Day-to-day activities

Mr Aderemi initially complained to the employment tribunal, which held that he had not been unfairly dismissed. The tribunal also held that Mr Aderemi was not disabled for the purposes of the Equality Act. In reaching its conclusion, the tribunal assessed whether or not Mr Aderemi’s back problem had a substantial impact on his ability to carry out normal day-to-day activities. The tribunal thought that it didn’t, and listed a number of day-to-day tasks which it considered Mr Aderemi could manage.

Mr Aderemi appealed to the EAT. At this point, the case took a different tone when the EAT criticised the approach of the first instance tribunal, pointing out that it had been wrong to focus on tasks that Mr Aderemi could do. The tribunal should instead have analysed what he could not do, which included standing for prolonged periods of time.

Activities required as part of the job

Activities that are required as part of a job are not usually considered to be normal day-to-day activities under the Equality Act. However, in this case, the EAT stated that many people are on their feet for much of the day, which means that standing up for hours on end at work should in fact be considered a normal day-to-day activity.
________________
What the task asks:
Using the passage on Mr Aderemi's case, answer the following questions briefly.
1. What did the employment tribunal hold about whether Mr Aderemi had been unfairly dismissed?
2. According to the EAT, on which tasks had the first instance tribunal been wrong to focus?
3. Under the Equality Act, how are activities that are required as part of a job usually regarded?

Extracted entries:
________________
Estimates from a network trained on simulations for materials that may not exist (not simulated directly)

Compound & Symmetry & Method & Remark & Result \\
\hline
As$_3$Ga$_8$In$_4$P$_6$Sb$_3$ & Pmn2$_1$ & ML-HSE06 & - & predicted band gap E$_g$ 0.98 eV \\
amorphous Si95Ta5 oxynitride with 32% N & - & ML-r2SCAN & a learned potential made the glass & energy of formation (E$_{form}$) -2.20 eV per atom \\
________________
Task output:
1. It held that he had not been unfairly dismissed.
2. Tasks that Mr Aderemi could do.
3. They are not usually considered to be normal day-to-day activities.